While Credo is a value investor, it doesn’t see itself as a ‘deep’ value investor. “We don’t buy things just because they’re cheap. We always look to buy good quality businesses that have robust business models and positive cash generation,” says Cormack.

“We’re not buying just because we want the P/E multiple to increase. In fact, with some businesses we don’t attach a lot of value to the P/E re-rating, but we think they are producing growth in earnings per share and producing dividends build, so it’s a good business to own. And if the multiple does increase, that’s the cherry on top.  That said, we will always seek to buy at a discount” he says. Over the last five years, Credo’s performance has been driven by that: buying good companies that continue to deliver as they go through the cycle. “Our success is because of consistency of returns, as well as the actual level of the returns.”

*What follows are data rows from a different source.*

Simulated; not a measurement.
{"material": "amorphous W₆₃Ir₃₇", "nominal_atomic_percent": {"Ir": 37.0, "W": 63.0}, "how_its_cells_were_made": "The learned potential PET-MAD-S 1.6 cooled 6 melts of about 100 atoms (starting temperature 2900 to 3000 K) at 24 to 210 K/ps, with its pressure corrected to DFT's, to 45% of their starting temperature, and then to 300 K in a few ps. VASP, in r²SCAN at one k-point, without spin, then relaxed each glass's atoms and volume at 0 K. So fast a quench leaves more disorder than a real glass has, and the composition may really crystallise or unmix.", "cell": "Number 4 of 5. One cell's values scatter about the glass's.", "atoms_in_the_cell": {"Ir": 38, "W": 64}, "structure": {"method": "A learned potential's quench, relaxed in r²SCAN by VASP.", "cubic_cell_side_angstrom": 11.724, "positions_angstrom": {"Ir": [[8.73, 3.67, 4.54], [10.95, 10.24, 4.74], [7.3, 1.05, 0.8], [6.4, 3.17, 7.55], [5.75, 8.18, 9.4], [2.43, 7.06, 4.95], [1.74, 6.21, 0.19], [0.42, 1.89, 8.46], [1.69, 9.6, 5.83], [10.99, 1.73, 10.84], [6.06, 5.89, 1.67], [5.04, 1.07, 2.52], [8.62, 8.87, 9.21], [5.23, 7.95, 0.27], [3.7, 9.27, 2.07], [9.86, 3.1, 2.19], [1.14, 8.98, 3.23], [10.31, 5.61, 3.26], [0.41, 4.7, 7.94], [8.08, 10.56, 2.53], [0.26, 11.11, 0.1], [6.1, 3.38, 11.5], [2.8, 5.03, 8.72], [4.6, 3.86, 2.31], [8.62, 10.4, 11.62], [10.5, 0.11, 6.83], [7.81, 4.19, 9.54], [5.38, 5.33, 9.05], [8.75, 5.32, 1.12], [6.88, 6.16, 10.99], [0.25, 5.26, 5.38], [3.89, 1.82, 5.21], [8.17, 11.31, 8.01], [4.57, 11.69, 8.86], [1.97, 4.22, 1.76], [5.0, 0.66, 11.38], [9.31, 1.96, 8.72], [6.91, 5.27, 5.99]], "W": [[10.54, 11.32, 9.45], [10.81, 7.24, 1.25], [1.49, 9.59, 9.86], [0.72, 2.0, 1.07], [9.0, 8.37, 3.73], [11.51, 7.81, 5.28], [9.29, 6.32, 5.56], [6.95, 7.96, 5.48], [1.12, 0.72, 5.44], [10.54, 4.17, 9.72], [0.98, 6.26, 2.91], [2.94, 4.57, 4.26], [10.89, 2.72, 6.29], [1.54, 8.67, 0.66], [5.93, 3.23, 4.58], [0.15, 3.26, 3.7], [9.85, 0.63, 1.39], [8.81, 2.89, 11.5], [10.42, 6.72, 7.85], [6.2, 8.29, 2.83], [8.35, 1.82, 6.31], [3.76, 11.2, 6.35], [7.6, 6.7, 8.16], [10.6, 8.91, 10.88], [3.99, 5.1, 11.41], [4.4, 2.84, 9.55], [6.84, 1.43, 9.54], [8.28, 10.93, 5.25], [3.04, 11.12, 3.77], [7.65, 5.92, 3.53], [10.25, 1.15, 4.19], [2.29, 0.71, 10.38], [5.9, 10.47, 1.24], [1.57, 7.27, 7.48], [5.0, 6.1, 4.38], [2.68, 11.61, 1.1], [6.67, 10.51, 10.07], [2.56, 1.99, 3.1], [0.52, 0.03, 2.84], [8.05, 8.03, 0.89], [3.31, 7.28, 9.86], [1.73, 3.28, 6.17], [3.62, 6.68, 2.14], [9.39, 6.38, 10.52], [10.61, 9.75, 1.95], [0.34, 6.8, 9.98], [4.76, 6.91, 7.1], [11.26, 4.66, 0.49], [3.91, 9.95, 10.93], [4.28, 4.23, 6.69], [11.49, 9.17, 7.97], [5.72, 10.81, 4.22], [1.41, 11.27, 7.88], [9.15, 8.94, 6.66], [7.6, 1.2, 3.61], [1.51, 3.54, 10.49], [7.15, 3.34, 2.15], [6.07, 0.73, 6.53], [6.16, 9.73, 7.26], [9.09, 4.4, 7.33], [4.28, 8.75, 5.04], [2.98, 1.76, 7.8], [3.49, 2.47, 0.45], [3.52, 9.22, 8.05]]}}, "density": {"method": "The volume that VASP's r²SCAN gave after the learned potential's quench.", "known_error": "Against 31 measured amorphous metals it was 3% high on average, and its root-mean-square error in a change was 9%.", "g_per_cm3": 19.6}, "resistivity": {"method": "Calculated by the Kubo–Greenwood formula, in r²SCAN without spin, by our plane-wave PAW DFT code, at 500 eV on a shifted 3×3×3 mesh. The formula's delta function is broadened to a half-width of 0.1 eV at 1/e of its height. The conductivity is averaged over the axes. The structure is VASP's relaxed one, with no thermal motion, so the temperature enters only by the Fermi function. Spin–orbit coupling, localisation beyond the cell, and a real sample's impurities, voids and surfaces are left out.", "known_error": "It narrowly missed our bar on 93 measured amorphous metals with under 40% of Mn, Fe and Co. It was about 10% low on average, and the root-mean-square error of the logarithm was 26% (32% among films), against 53% for one constant. By a split made afterwards, the 71 that are based on transition metals give 21% against 28%, with 83% of clearly different pairs in the right order, where our bar is 85%. All ten that measure over 300 µΩ cm came out at 0.4 to 0.7 of that. Only one of the 93 held nitrogen, and none was a boride or phosphide of an early transition metal.", "at_300_k_microohm_cm": 133.0, "at_other_broadenings_microohm_cm": {"0.05 eV": 138.0, "0.2 eV": 137.0, "0.4 eV": 135.0}, "notes_on_the_results": {"cautions": ["Among the checked alloys that were calculated at 100 to 200 µΩ cm, one constant did as well as this method (22%), so a small difference from another such alloy may not be real."]}}, "density_of_states": {"method": "Our sums over the same levels, in r²SCAN without spin, by our plane-wave PAW DFT code, each broadened by exp(−x²/s²) with s = 0.15 eV, and counting both spins.", "known_error": "It wasn't checked against measurements. A measured Sommerfeld coefficient is larger than the bare one, by the electrons' coupling to vibrations and spins.", "at_the_fermi_level_per_ev_and_atom": 0.72}, "run_times": ["r²SCAN ground state and Kubo–Greenwood sums in our DFT code (102 atoms): 392 s on 16 vCPUs (AMD EPYC)."]}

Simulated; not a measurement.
{"formula": "Ta2RuAu", "space_group": "I4/mmm", "property": "optical response and colour of a metal", "method": {"name": "r²SCAN", "program": "dft", "known_error": "In our tests on 21 metals, its reflectance near 633 nm missed the measured one by 4 percentage points in the median, but by 19 to 28 in copper, TiN and AuAl₂, and in an earlier test by 38 in VN."}, "notes": ["The spectrum is that of independent particles, without local fields or spin–orbit coupling. The free electrons' damping isn't calculated, but taken as 0.1 eV. The transitions between bands are smeared by 0.1 eV, and their lifetimes, which would smooth peaks and dips, are left out.", "A reflectance is a flat surface's at normal incidence, and the colour is that of its mirror reflection in daylight. They and ε are means over polarisations. The film is free-standing and has that mean ε, and the sunlight is AM1.5G. The sphere is far smaller than the wavelength, and a value for a range is a mean over photon energy.", "r²SCAN puts the filled d bands of Au too high, so any transitions from them begin too low, in a true metal by some tenths of an eV.", "The lowest plasmon is taken as the first energy at which ε₁ rises through zero with an ε₂ under 2, or under 5 if that zero is sharp. The strongest peak of energy loss can lie far higher. Over 8 eV ε₁ often grazes zero, so the plasmon can be many eV wide, and another zero could have counted. Its energy hasn't been tested against measurement."], "values": {"unscreened_plasma_energy_of_free_electrons_eV": 6.12, "least_unscreened_plasma_energy_over_polarisations_eV": 5.81, "polarisation_of_plasmon_and_onset": "none, as they are those of the mean ε", "lowest_plasmon_eV": 14.49, "interband_onset_eV": null, "reflectance_percent": {"450 nm": 56, "550 nm": 63, "633 nm": 62, "650 nm": 62}, "permittivity_at_633_nm": {"ε1": 0.71, "ε2": 34}, "interband_ε2": {"0.5 eV": 27, "0.75 eV": 37, "1 eV": 21, "1.25 eV": 23, "1.5 eV": 26, "2 eV": 33, "3 eV": 16, "5 eV": 9.3}, "colour_CIELAB": {"L*": 83, "a*": -2, "b*": 5, "C*": 5}, "sunlight_absorbed_by_an_opaque_piece_percent": 38, "daylight_through_a_10_nm_film_percent": 14, "width_of_hyperbolic_range_eV": 0.0, "absorption_of_a_small_sphere_in_water_um2_per_um3": {"400 to 700 nm": 12, "700 to 1350 nm": 4.6}, "mean_interband_ε2_from_800_to_2500_nm": 27}, "structure": {"cell": {"a": 4.035, "c": 8}, "sites": [["Ta", "4d", 0, 0.5, 0.25], ["Ru", "2a", 0, 0, 0], ["Au", "2b", 0, 0, 0.5]], "relaxed_in": "r²SCAN", "starting_structure": "a calculated one from the Alexandria database"}, "ground_state": {"method": "r²SCAN", "program": "dft", "energy_above_hull_meV_per_atom": 91, "magnetic_order": "none"}, "notes_on_the_results": {"notes": ["The free electrons' plasma energy is 6.12 eV (6.3 across c and 5.8 along c). The mean ε₁ first rises through zero at 1.22 eV, but with an ε₂ of 25 that is too damped to count as a plasmon. The lowest zero that is sharp, or has little loss, is the plasmon at 14.49 eV.", "Up to 8 eV, the mean ε₂ of the transitions between bands has local peaks of 35 at 1.8 eV and 13 at 5.5 eV. It is already over 1 at 0.3 eV, the lowest energy that is looked at, so no onset is given. A clear window, in which it stays under 1 just above the plasmon, is looked for only where the plasmon lies under 5 eV.", "At 633 nm, by axis, ε is 3.2 + 36i across c and −4.2 + 30i along c.", "The absorption of a small sphere of it in water has no strong, clear peak between 0.5 and 5 eV, but rises to 52 μm² per μm³ by 5 eV. The sphere's plasmon needs ε₁ near −3.5 and a small ε₂.", "From 3.08 eV to 5.53 eV, ε₁ is negative for one polarisation and positive for another, and that is the widest of several such stretches. But to count as hyperbolic it has to be larger in size than ε₂ in both, and no such range is 0.05 eV wide. Within that stretch it comes nearest at 5.03 eV, where ε is −3.2 + 9.0i across c and 3.7 + 10i along c."]}, "run_times": {"this_property": ["r²SCAN single point with independent-particle optics (4 atoms, 972 k-points, 486-point k-mesh for the optics, 68 bands, k·p interpolation between the k-points): 28 s on 4 vCPUs (AMD EPYC)."]}}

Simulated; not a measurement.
{"formula": "ZnInAsTe", "space_group": "R3m", "property": "point defect", "of": {"defect": "F on Te's site"}, "method": {"name": "HSE06 supercell at one k-point, with the atoms held where r²SCAN+rVV10 left them after a search in PBEsol, and corrected for its size", "program": "VASP 6.6.1, with our DFT code for the band gap and the permittivities, and pydefect 0.10.1 for the correction", "known_error": "Twenty donors' levels were 0.13 eV from measured ones on average, but the eight deeper than 0.1 eV were 0.3 off and the worst 1.2."}, "notes": ["Charges from +1 to −3 were calculated, in a supercell of 48 atoms whose images lie 11.4 Å apart. There, at one mean-value k-point, away from Γ, VASP relaxed 20 defect structures with PBEsol, and then, with r²SCAN+rVV10, the best at each charge that the defect held. A relaxation stops, often at its first step in the second functional, once it is predicted to gain under 4 meV more in the first or 8 meV in the second, and that gain is counted. One that runs out of steps may have up to 50 meV left. The size correction (after Kumagai and Oba) uses a static permittivity of 12.9.", "Only the nearest neighbours are listed, so longer bonds may be left out.", "A shallow level's depth isn't the hybrid's own, since the model takes its mass and permittivity from the study in r²SCAN.", "The remaining notes are on the crystal's structure and ground state.", "Without spin–orbit coupling, a narrow gap in r²SCAN+rVV10 of a compound of Sb, Te, Hg or Tl can be too wide as well as too narrow.", "With spin–orbit coupling a gap in r²SCAN+rVV10 is usually too narrow, so it needn't be nearer the real one than the gap without."], "values": {"host_band_gap_eV": 1.01, "stable_charges": [1, 0], "transition_levels": [{"charges": "+1/0", "above_valence_band_eV": 1.01, "below_conduction_band_eV": 0.0, "kind": "shallow donor"}]}, "structure": {"cell": {"a": 4.303, "c": 21.095}, "sites": [["Zn", "3a", 0, 0, 0], ["In", "3a", 0, 0, 0.4875], ["As", "3a", 0, 0, 0.1149], ["Te", "3a", 0, 0, 0.6227]], "relaxed_in": "r²SCAN+rVV10", "starting_structure": "a calculated one, made by putting other elements into a structure from the Materials Project or the Crystallography Open Database and relaxing it with the learned potential PET-OMat"}, "ground_state": {"method": "r²SCAN+rVV10", "program": "our DFT code", "energy_above_hull_meV_per_atom": 10, "magnetic_order": "none"}, "notes_on_the_results": {"notes": ["VASP then ran HSE06 on three of the defect's structures and on the perfect cell, with the atoms held. Those are the states that were stable in r²SCAN or might become so, and the hybrid hasn't tested any other charge. The valence-band top is the perfect cell's highest level, moved by r²SCAN's step from its k-point to the true top, and the gap of 1.0 eV is HSE06's by our DFT code. These values leave out spin–orbit coupling, which narrows the ground state's gap by 0.19 eV.", "As the Fermi level rises through the gap, the defect's charge goes from +1 to 0. (+1/0) is shallow: no deeper state of its electron was found, and a hydrogen-like model with a calculated band mass of 0.079 free-electron masses binds it by under 0.01 eV. No negative state was found to be stable in the gap (though the crossing (+1/−1) lies only 0.16 eV inside the conduction band).", "Counting from the valence-band top, the study from r²SCAN+rVV10's energies, in the same gap, has (+1/−1) at 0.97 eV.", "At a charge of +1, it has 1 Zn at 2.02 Å and 1 In at 2.23 Å, where Te had 3 Zn at 2.65 Å and 1 In at 2.85 Å (of which 2 Zn are now 3.64 to 3.85 Å away), and lies 0.9 Å off the site."]}, "run_times": {"this_property": ["Our DFT code, r²SCAN single point, 2 runs (4 atoms): 5 s (108 k-points) and 6 s (392 k-points) on 4 vCPUs.", "Our DFT code, r²SCAN single point with band energies, 5 runs (4 atoms, 196 k-points): from 7 s (bands at 4 k-points) to 19 s (bands at 150 k-points) on 4 vCPUs, summing to 52 s.", "Our DFT code, HSE06 single point with band energies (4 atoms, 196 k-points, bands at 2 k-points): 53 s on 16 vCPUs (AMD EPYC).", "Our DFT code, r²SCAN DFPT Γ-point phonons, permittivity and Born charges with their ground state (4 atoms, 392 k-points, further k-points of its own for the field's response): 73 s on 16 vCPUs (AMD EPYC).", "pydefect, finite-size charge corrections, 26 runs: 2 to 3 s each on 4 vCPUs, summing to 54 s.", "Its runs, timed or not, include those on the perfect crystal, and the semilocal search for the defect's structures."]}}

One of the biggest positions in the Credo Global Equity Fund is Microsoft. It’s not a classic value stock and was bought at a time when it was trading at a discount to what they deemed to be its intrinsic value. It was seen as a great opportunity on a good business at a relatively cheap price. “Microsoft is the gift that keeps on giving,” says Cormack with a smile. “It’s an example of a product that is useful. It has value. I think that differentiates it from other companies and products where people buy because it’s the flavour of the moment. You might make money off those if you’re able to time the market, but that’s a very rare skill. In fact, it may even be more luck rather than skill.”

Credo’s Global Equity Fund is global in the sense that they buy listed equities from around the world. There is a preference for large-cap liquid stocks that they can move in and out of freely. “We don’t want to be stuck in illiquid untradeable stocks. The larger companies have better price discovery, they generally have more information disclosure and tend to be more heavily regulated, so the pricing is tighter,” says Cormack. “There’s less uncertainty over the financial information, where if you had some mid-market company that’s listed in an obscure jurisdiction, you may not be able to put as much faith in the numbers that are being produced for investors in South Africa.”

Also investing in sterling

One of the challenges is that most South Africans, when they invest offshore, limit themselves to investing only in dollars. They don’t immediately think of sterling, unless they’re emigrating or have children studying abroad. “I did an investigation last year, just based on ASISA data, to see how many section 65 sterling-based multi-asset funds are available for sale in South Africa. It was something like 28 share classes,from  16 funds. Of those 16, only three were beating their benchmarks. The Credo Dynamic Fund was one of them.”

Excellent financial advice

“Often people lose sight of what doing well means,” Cormack says. “They think it’s about exclusively doing better than other people. A great South African financial advisor, Shaun Clacey from Providence Wealth, always said the goal of a financial advisor is to determine the client’s needs and objectives, to get them there, and to help them to ignore what everyone else is doing – because they have a plan. And as long as they’re achieving the plan, does it matter how well or how badly everyone else is doing?” When it comes to investing, he explains, we get so obsessed with how much other people are making on Bitcoin or Tesla. “We hate the idea of being left behind, but if we are still generating wealth in real terms, above inflation and meeting our investment objectives, I think we need to relax a little bit,” Cormack says.

“What’s special about Credo is that we invest alongside our clients. We’re shareholders and it’s important that we have integrity. Credo is Latin for ‘I believe’, and it was chosen deliberately because not only does it mean ‘I believe in what we’re doing’ but also that ‘We want our investors to believe in us’,” he concludes.